A common narrative of modernity is that secularization and skepticism about religion both grow out of, and accelerate, a decline in religion. Accordingly, religion and secularization are often seen like two sides of a zero-sum transaction, both of which compete for the same cultural space.
Among recent work undertaken to challenge this outlook, the latest and most exciting contribution comes from Dr. Dominic Erdozain, whose Soul of Doubt (Oxford, 2016) offers a fresh and disruptive perspective on the progression from Reformation to Modernity.
Erdozain, whom I had the privilege of studying under while doing graduate work at King’s College London, locates the roots of modern doubt in the religious conscience itself. He shows that the key figures associated with the modern secularization project—the philosophes, Spinoza, Voltaire, Darwin, Feuerbach and Marx—were actually motivated by impulses native to the Christian faith. The early propagators of secular enlightenment claimed the spiritual high ground against the religious structures of their day.
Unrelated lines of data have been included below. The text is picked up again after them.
Computed values

Compound; Symmetry; Functional; Zero-point renormalization of the band gap at fixed lattice parameters (r2SCAN phonons) [meV]; Electron–phonon band gap shift at 300 K from r2SCAN phonons, excluding thermal expansion [meV]
Ca2CdN2; I4/mmm; r²SCAN's harmonic phonons; -151; -173
CdZn3S4; I-42m; r²SCAN's harmonic phonons; -97; -172
wurtzite gallium mononitride; P63mc, No. 186; r²SCAN's harmonic phonons; -186; -237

Simulation summary

La2Ru5Si4 (space group Fmmm), neutral Si interstitial, 33-atom cell by r2SCAN+SOC (remark: doubtful: the average over energy may be far from the value at the Fermi level itself, and can even change the other way) => N(E) within ~0.4 eV of E$_{F}$ 0.320 states/eV per atom
HgGaSbTe (space group R3m), (11-20) surface, 8.9 Å film by LDA => ionization energy 5.1 eV
BeH$_{2}$(110) slab (space group I-42d, No. 122), 13.9-Å-thick slab by r²SCAN => ionization energy 7.9 eV
HfTe (space group P4/nmm, No. 129), two-dimensional (2D) nanosheet, 2-layer stack by LDA => workfunction 3.6 eV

The idea that modern unbelief is actually rooted in Christianity may strike many as odd given the rigid dichotomies between “religion” and “secularism” that have now become commonplace. But Erdozain makes his case with careful analysis of the historical record, showing that key figures associated with modern unbelief were actually drawing on borrowed capital from Christianity itself. The soil in which unbelief and doubt finds fruition is not an objective, scientific reason progressively triumphing over ignorance and superstition; rather, it is a Christian conscience exercised against religion’s hypocrisies and failures. As such, the project of secular modernity has arisen not from a wholesale dismantling of religious ideas, but from their internalization, migration and metamorphosis. As Erdozain explains in the book’s introduction,
“…assaults on religious orthodoxy are seldom motivated by rigorous questions of intellectual plausibility. Rather, they are typically prompted by moral or spiritual anxieties, to which philosophical reasoning may or may not be subsequently added. Such anxieties, far from representing a pagan or secular distaste for Christian faith, have consistently emerged from a set of Christian assumptions and expectations.”
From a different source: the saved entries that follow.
We ran r²SCAN+rVV10 on the etch step (*O)2Si(CH3)2 + HF(g) + HF(g) → (*O)SiF(CH3)2 + *OH + HF(g) (HF breaking the Si-O back bond, with a second HF as the proton's relay) on amorphous SiO2 with 4.1 Si-CH3 per nm² (at the Si that starts bonded to O at 1.64, O at 1.65, C at 1.84 and C at 1.85 Å, whose 1.65 Å bond breaks, 1.45 nm² cell) (remark: not checked against measurements; one patch of a glass that a learned potential made; one site of one small amorphous model) and found that its simultaneous adsorption energy of both reactant molecules (below zero when bound) is -0.96 eV and its ΔE_rxn (separated reactants → separated products, best site found) is -1.26 eV.
When chd adsorbed on Rh(111) (chd: 1,3-cyclohexadiene) is calculated with optB88-vdW//rev-vdW-DF2 (remark: the same calculation in rev-vdW-DF2 missed its lab check), the binding energy to the surface (negative if bound) is -2.30 eV and the formation energy referenced to gas-phase CH₄ and H₂ is 4.20 eV.
When S_Ge at the ISF on the (111) plane in germanium (Ge) (Fd3̄m) (charge 0) is calculated with r²SCAN (VASP) (remark: not checked against measurements; the reference site may not be converged; a lower structure may be missing), the segregation energy at the site closest to the fault plane (negative = bound) is -0.278 eV and the change in fault energy per 1% of sites, estimated for a dilute random solid solution is -14.3 mJ/m².
When the gas-phase reaction SiH3Br → SiH3 + Br is calculated with r²SCAN+rVV10//PBE0-D3(BJ) (remark: not checked against measurements), the ΔrH(298 K) is 375.8 kJ/mol.
When Mo-vacancy-assisted migration of Mo-site Ru in molybdenum (Mo) (path: the lowest for long-range travel) is calculated with RPBE, the migration barrier is 1.16 eV.
When the reaction O(surface) + 2 HBr(g) → 2 Br(surface) + H2O(g) on initially bare bixbyite In2O3(111), after replacing 3.4 O per nm² by 2 Br each (1.78 nm² cell) is calculated with RPBE//r²SCAN+rVV10 (remark: not checked against measurements; a rebuilt layer, which a real surface needn't reach), the ΔEr averaged over coverage from 0 to this value is -1.69 eV and the mean energy of reaction for raising the coverage from 1.7 per nm² to this value is -1.09 eV.
When gaseous Ni(NH2)2⁻ (doublet, anion of: diamidonickel) is calculated with ωB97X-D3(BJ) (remark: a structure keeps a stray imaginary mode), the ZPE correction is 1.262 eV and the highest vibrational frequency in the harmonic approximation is 3629 cm-1.
We ran harmonic transition-state theory on RPBE//rev-vdW-DF2 on SiCl₃N(C(CH₃)(NCH(CH₃)₂))(CH(CH₃)₂)* → SiCl₂N(C(CH₃)(NCH(CH₃)₂))(CH(CH₃)₂)* + Cl* on Si-terminated CoSi₂(111) and found that its log10 of the site-normalized backward rate constant in s⁻¹ at unit coverages, 300 °C is -4.1 and its log10 of the reactive uptake coefficient per gas-surface collision at T = 300 °C is -27.3.
When an O atom (bonded to 2 In and 2 Ga; 3.09 Å from the defect) at an O vacancy holding two H (charge 0; as two H on metals; the missing O was bonded to 1 In, 1 Ga and 2 Zn; nearest metals Zn at 1.7 Å, Ga at 1.9 Å, Zn at 2.3 Å, In at 2.4 Å and Zn at 3.5 Å) in a-InGaZnO (In:Ga:Zn = 1:3:2) is calculated with r2SCAN meta-GGA (remark: not checked against measurements; a learned potential made the glass; with the core hole its sign may differ), the O 1s binding energy shift in the initial-state approximation, relative to the O mean in the pristine film is 0.53 eV and the initial-state contribution to the O 1s binding energy shift, referenced to the same atom with no defect present is 0.06 eV.
We ran r²SCAN+rVV10 + harmonic transition-state theory on rescaled r²SCAN geometries and vibrations on Oᵢ migration in Ru₂Al₃ (I4/mmm) (in the fastest direction, within the (001) plane, under 1 bar of O2, as if the solution stayed dilute and no compound formed) (remark: not checked against measurements; beyond the dilute limit, so only a formal value) and found that its base-10 logarithm of the permeability in atoms per meter per second at 100 °C is 30.2, its base-10 logarithm of the permeability in atoms per meter per second at 400 °C is 24.7 and its base-10 logarithm of the permeability in atoms per meter per second at 800 °C is 22.2.
We ran PBE0-D3(BJ)/SMD//B3LYP-D4 with 12 explicit outer waters on the reaction of [Ge(OH)₄] with C₂H₆O₂ in water to give [Ge(C₂H₅O₂)(OH)₃] and H₂O (ligand, in any protonation state: ethylene glycol) (remark: not checked against measurements, and ωB97M-V/SMD's mean absolute error on binding constants is 1.8 log units) and found that its base-10 logarithm of the equilibrium constant at 25 °C is -0.1.
We ran DFT-LDA on rutile-structured TiO₂ with 2 aluminum substituted for titanium and 1 missing oxygen atom per 8 formula units (lowest arrangement found, (110) film at 0% biaxial strain, space group Cm) (remark: not checked against measurements) and found that its strain energy with respect to the stress-free structure is 0.0 meV per formula unit and its avg. in-plane stress (tensile +, compressive −) is 0.0 GPa.
We ran DFT-LDA on the ferroelectric orthorhombic phase of HfO₂ with 25% Zr on cation sites, the dopants filling neighbouring cation layers perpendicular to [010] one after another (stress-free, Hf24Zr8O64 cell, uniform polarization reversal through the tetragonal structure) (remark: not checked against measurements) and found that its activation barrier for ferroelectric switching is 67.7 meV per formula unit, its reaction energy of polarization switching, E_final − E_initial, without dopant rearrangement is -0.1 meV per formula unit and its switched charge density along c divided by two (Ps) is 56.8 μC cm⁻².
We ran transition-state theory on optB88-vdW//r²SCAN+rVV10 on the reaction Ru(EtCp)2 → C14H17Ru* + H* (by C-H scission; Ru(EtCp)2 = bis(ethylcyclopentadienyl)ruthenium) at a full inhibitor layer of butanethiol (bound by BuSH + OH* → C4H9S* + H2O; 5.7 per nm²) on Co native oxide surface model: wurtzite CoO(0001), 5.7 OH/nm², all bridging (1.40 nm² cell, gas at 10 Pa) (remark: not checked against measurements; from a constrained structure, not a true saddle; this method nearly closes the oxide's gap; with estimated vibrations) and found that its Arrhenius activation energy of the surface reaction starting from the adsorbed state at 250 °C is 6.63 eV, its log10(k/s⁻¹) from the adsorbed state at 250 °C is -50.7 and its log10 of the reaction probability per surface collision at 250 °C is -63.4.
We ran r²SCAN+rVV10 on polar orthorhombic (Pca21) Hf0.5Zr0.5O2 with Mg on 3.12% of the cation sites and compensating vacancies on 1.56% of the O sites ((111) film at 0% biaxial strain, one quasi-random Zr16Hf15MgO63 cell, uniform polarization reversal with oxygen crossing the cation planes, through Pbcm) (remark: not checked against measurements) and found that its activation barrier for ferroelectric switching is 146.0 meV per formula unit, its reaction energy of polarization switching, E_final − E_initial, without dopant rearrangement is 0.7 meV per formula unit, its switched charge density along c divided by two (Ps) is 66.3 μC cm⁻² and its Ps along the film normal is 38.7 μC cm⁻².
When gaseous TeOCl (name: chlorooxotellurium) is calculated with B2GP-PLYP-D3(BJ)//ωB97X-D3(BJ) (remark: not checked against measurements; a ground state's spin is unsure), the VDE (anion) is 2.37 eV.
When the Σ3 (112)[1-10] symmetric tilt grain boundary in rock-salt TiC is calculated with DFT (PBEsol) (remark: not checked against measurements), the grain boundary energy per unit area is 1.749 J m-2.
We ran harmonic transition-state theory on r²SCAN+rVV10//rev-vdW-DF2 on the surface step H₂O* + Br* ⟶ HBr* + OH* on tetragonal MoSi₂(112) terminated by Si (remark: the same calculation in rev-vdW-DF2 missed its lab check on barriers; a lower minimum lies just before the saddle) and found that its log10 of the forward rate constant in site⁻¹ s⁻¹ at 200 °C and unit coverages is 9.5, its log10 of the forward rate constant in site⁻¹ s⁻¹ at 300 °C and unit coverages is 9.8 and its log10 of the forward rate constant in site⁻¹ s⁻¹ at 400 °C and unit coverages is 10.1.
We ran ωB97M-V//ωB97X-D3(BJ) on the gas-phase dissociative ionization e⁻ + SnEt3Cl → SnEt3 + Cl⁺ + 2 e⁻ (remark: not checked against measurements) and found that its thermochemical threshold Eth(0 K) is 17.29 eV.
When an ordered monolayer of the phosphonic acid C4H11O3P (R-PO(OH)2 → RPO3* + H2, R = butyl) on pristine (110) facet of W (3.54 molecules per nm², 1 per cell) is calculated with rev-vdW-DF2 (remark: this kind of calculation missed its lab check; such changes were mostly too negative), the work function shift relative to the uncoated surface is -1.56 eV.
We ran r2SCAN meta-GGA on charge-compensated Y/Ga co-doped polar orthorhombic Hf₀.₅Zr₀.₅O₂ (Pca2_1) with Y on 6.25% and Ga on 6.25% of cation sites and vacancies on 3.12% of O sites (stress-free, one quasi-random Hf14Zr14Y2Ga2O62 cell, uniform polarization reversal with the polar and spacer layers swapping roles) (remark: not checked against measurements) and found that its reaction energy of polarization switching, E_final − E_initial, without dopant rearrangement is 39.5 meV per formula unit and its switched charge density along c divided by two (Ps) is 36.9 μC cm⁻².
When an O atom (bonded to 1 H at 0.99 Å, 1 Ga at 1.96 Å and 1 Zn at 2.21 Å; bonded to the added H; 4.0 Å into the amorphous InGa3Zn2O8 from the interface) at W on Ga's site with added H (charge +3; spin moment 1 μB; 2.7 Å into the amorphous InGa3Zn2O8 from the interface) in a stack of amorphous Al2O3 on amorphous InGa3Zn2O8 is calculated with HSE06 ΔSCF (remark: atoms' shifts narrowly missed their lab check; one small model of the interface; the mean of any spin-split line; includes a wider rearrangement of the stack; a lower structure may be missing), the core-level shift (CLS) of O 1s from its mean binding energy inside the pristine (defect-free) amorphous InGa₃Zn₂O₈ is 1.78 eV.
When an O atom (bonded to 3 In and 1 Ga; 3.72 Å from the defect) at interstitial H (charge -1; as a hydroxyl; nearest metals In at 2.6 Å, Ga at 2.6 Å, Ga at 2.8 Å, In at 2.8 Å and In at 3.1 Å) in a-InGaZnO (In:Ga:Zn = 10:1:1) is calculated with LAK on r²SCAN geometries (remark: such values missed their lab check; a learned potential made the glass; it may ionize in a larger cell; metals trap two of the electrons, and in HSE06 such forms are almost never as stable as charge +1; includes a lasting rearrangement of the glass), the electric quadrupole coupling constant C_Q of the O-17 nucleus is 2.13 MHz.
When substitutional H on the N site (H_N) in gallium(III) nitride (GaN) (neutral, H relaxed off the site, like an interstitial beside a vacancy, averaged over directions) is calculated with r²SCAN + T-matrix and Boltzmann transport (remark: this method missed its lab check; rough, as it's largely extrapolated to long waves), the lattice thermal conductivity at 300 K for a defect concentration of 1 × 10²¹ cm⁻³ is 23.9 W m⁻¹ K⁻¹.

Ultimately The Soul of Doubt invites us to see secular modernity not as a war against religious ideas, but a war of competing religious concepts.
By highlighting the Christian roots of secularism, Erdozain has tossed the ball into the court of those who hold that religion progressively crumbles beneath a self-contained secularism. But he also challenges Christians who espouse simplistic and binary “worldview” analyses of the historical record. What emerges from Erdozain’s narrative is a history of the modern world that is much more complex than is often allowed by conservatives and liberals alike.
The Soul of Doubt also serves as a wake-up call to the church, lest our failure to model Christ give credence to our critics. As Chesterton once noted, the only unanswerable argument against Christianity is Christians.